A: 100% Inspection for us is a downstream quality process, in which we conduct all necessary efforts to check every produced part again with the best technologically available resources, so that every single small deviation from the desired product state is detected and controlled accordingly. We conduct it to achieve maximum repeatability, reproducibility and reliability of our product output.

Q: Are you able to claim zero failure rates for customers, and if so how?

A: First things first in etching, like in any other production method, there can always be a deviation. But, with all control methods put into place we minimize failures as far as is technically possible.
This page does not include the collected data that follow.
Output of a DFT surrogate (not first-principles results)

According to ML-r2SCAN meta-GGA, orthorhombic ScZrGeZn (Amm2) has an average imaginary part of the interband relative permittivity (800–2500 nm) of 27.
Estimates, from a fitted model

Each compound, then its ML-estimated band gap [electron volts]
K2Ca0.8Ba0.2V2O7: 3.20
NaEuS2O8: 2.94
CuVN2: 0.82
ErP0.2V0.8O4: 3.68
CoP2.91As0.09: 0.41
In2Sr0.6Mg0.4Te4: 1.28
BaAg2SiS4: 2.40
Fe0.75Mn0.25Ru2O6: 0.54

Output of a DFT surrogate for materials that may not exist:

Within ML-DFT (r2SCAN), Gd3Pd2 (P21/c) is found to have a reflectance at 550 nm of 53 %.

orthorhombic Ca8 Mn2 Pd3 (Cmmm, no. 65) was studied in ML-DFT (r2SCAN), where its reflectance at 550 nm equals 60 %.

Within ML-DFT (r2SCAN), tetragonal Al5 Cu4 Rh1 (P4/mmm, no. 123) is found to have a reflectance at 550 nm of 66 %.

monoclinic N1 S5 Zr4 (C2/m, no. 12) was studied in ML-DFT (r2SCAN), where its reflectance at 550 nm equals 46 %.

tetragonal Al1 Sc12 Zn3 (P4/mmm, no. 123) was studied in ML-DFT (r2SCAN), where its reflectance at 550 nm equals 51 %.

NbCoBi (I4/mmm) was studied in ML-DFT (r2SCAN), where its reflectance at 550 nm equals 54 %.

Within ML-DFT (r2SCAN), Ti4AsP7Pd2 (Amm2) is found to have a reflectance at 550 nm of 52 %.

Tc10Sb4Ru6C5 (C2/m) was studied in ML-DFT (r2SCAN), where its reflectance at 550 nm equals 57 %.

orthorhombic Te2 Y3 Zn1 (Immm, no. 71) was studied in ML-DFT (r2SCAN), where its reflectance at 550 nm equals 32 %.

monoclinic Ca1 Mg3 (C2/m, no. 12) was studied in ML-DFT (r2SCAN), where its reflectance at 550 nm equals 79 %.

Within ML-DFT (r2SCAN), Ba2Al3ZnGa3Pd4Rh (R3m) is found to have a reflectance at 550 nm of 58 %.

Within ML-DFT (r2SCAN), hexagonal Ba1 Cr4 Fe4 Ga2 La1 (P6/mmm, no. 191) is found to have a reflectance at 550 nm of 51 %.

Within ML-DFT (r2SCAN), tetragonal C4 Nb1 Ti5 (P4/mmm, no. 123) is found to have a reflectance at 550 nm of 48 %.

Within ML-DFT (r2SCAN), cubic Au3 Sc1 (Pm-3m, no. 221) is found to have a reflectance at 550 nm of 47 %.

orthorhombic Au2 Be3 Hf2 Ir1 Zr1 (Amm2, no. 38) was studied in ML-DFT (r2SCAN), where its reflectance at 550 nm equals 50 %.

Within ML-DFT (r2SCAN), monoclinic Ba1 Mg1 Pd4 Sr1 Zn3 (C2/m, no. 12) is found to have a reflectance at 550 nm of 59 %.

monoclinic P5 Sb1 Sc6 (C2/m, no. 12) was studied in ML-r²SCAN+rVV10, where its reflectance at 550 nm equals 41 %.

cubic La3 N1 Tl1 (Pm-3m, no. 221) was studied in ML-r²SCAN+rVV10, where its reflectance at 550 nm equals 54 %.

tetragonal Ca1 N4 Ni2 (I4/mmm, no. 139) was studied in ML-DFT (r2SCAN), where its reflectance at 550 nm equals 43 %.

Within ML-DFT (r2SCAN), cubic F6 La12 Ti1 (Im-3, no. 204) is found to have a reflectance at 550 nm of 62 %.

Y2Ni2B4Te2Rh7 (Cmm2) was studied in ML-DFT (r2SCAN), where its reflectance at 550 nm equals 51 %.

Within ML-DFT (r2SCAN), trigonal Co1 Ir6 Rh5 (P321, no. 150) is found to have a reflectance at 550 nm of 76 %.

Within ML-DFT (r2SCAN), ZnHfN (I4/mmm) is found to have a reflectance at 550 nm of 45 %.

cubic Al2 Au2 Zr1 (F-43m, no. 216) was studied in ML-DFT (r2SCAN), where its reflectance at 550 nm equals 51 %.

Os4TlSb12 (Im-3) was studied in ML-DFT (r2SCAN), where its reflectance at 550 nm equals 48 %.

Within ML-DFT (r2SCAN), CuGe4 (P4/mmm) is found to have a reflectance at 550 nm of 73 %.

tetragonal Ba2 Pd3 Sn4 Zr1 (P-4m2, no. 115) was studied in ML-DFT (r2SCAN), where its reflectance at 550 nm equals 50 %.

Within ML-DFT (r2SCAN), tetragonal Co1 Cu2 Sc3 (P4/mmm, no. 123) is found to have a reflectance at 550 nm of 39 %.

Within ML-DFT (r2SCAN), La2NiIr3Ga4 (P-4m2) is found to have a reflectance at 550 nm of 54 %.

Within ML-DFT (r2SCAN), La2HfFe4Zr3 (P-4m2) is found to have a reflectance at 550 nm of 55 %.

orthorhombic Au1 Ca4 P2 (Cmcm, no. 63) was studied in ML-DFT (r2SCAN), where its reflectance at 550 nm equals 33 %.

Ca2ScZn9 (R-3m) was studied in ML-DFT (r2SCAN), where its reflectance at 550 nm equals 57 %.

Formula, Symmetry, Method, Formation energy [eV per atom]
Y2Pd4SiIr3, P-4m2, ML-r2SCAN, -0.63
Pd4Fe4Si, P-6m2, ML-r2SCAN, -0.16
Sr2Mg3S5, Cmc21, ML-r2SCAN, -1.92
As8Ga14HfRuO36, P2, ML-r²SCANh, -1.81
Be6MnZr3Hf2Te6, Pnma, ML-r²SCAN+rVV10, -0.58
NaGaS2O8, Cm, ML-r2SCAN, -1.72
Rb2CdSiTe2Se2, Fmm2, ML-r2SCAN, -0.89
Cu4ThSi3, P4/mmm, ML-r2SCAN, -0.39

During the design and sampling phase we will co-engineer and agree upon a failsafe method with our customers to either remove defective parts from the delivered batches or mark them accordingly, so that the highly automated assembly lines of our business partners will detect defective parts with maximum reliability and control them accordingly. This is real zero failure.

Q: How do you think micrometal’s view of quality differs from standard PCE providers?

A: I don’t think there are standard PCE providers, as everyone providing this service is special.

However, what makes us unique is the sheer quality of our etched parts. We have compared lots and lots of competitive products, and no one can achieve such smooth features, such small tolerances and hence such quality precision metal parts like we do.

Whichever way you look at it, PCE is still a chemical process, the variables in the process having the ability to produce parts that are not entirely what the customer expected. Where other PCE suppliers might accept this, we will tweak tooling, process parameters, and all control measures until the desired results are achieved. 

Q: Is the move when it comes to quality towards total automation and the reduction of human intervention?

A: Micrometal is closely observing what is possible with technology, and we do see some future potential in total automation. So far as our next generation PCE process is on the borderline of what is technologically achievable, total automation is still not possible. What is done, of course, is eliminating the human factor wherever possible at every possible process step. We have risk analysis and optimization methods installed, which – based on lots of gathered data and experience – will identify and prevent technical pitfalls by putting failsafe technologies and practices into place.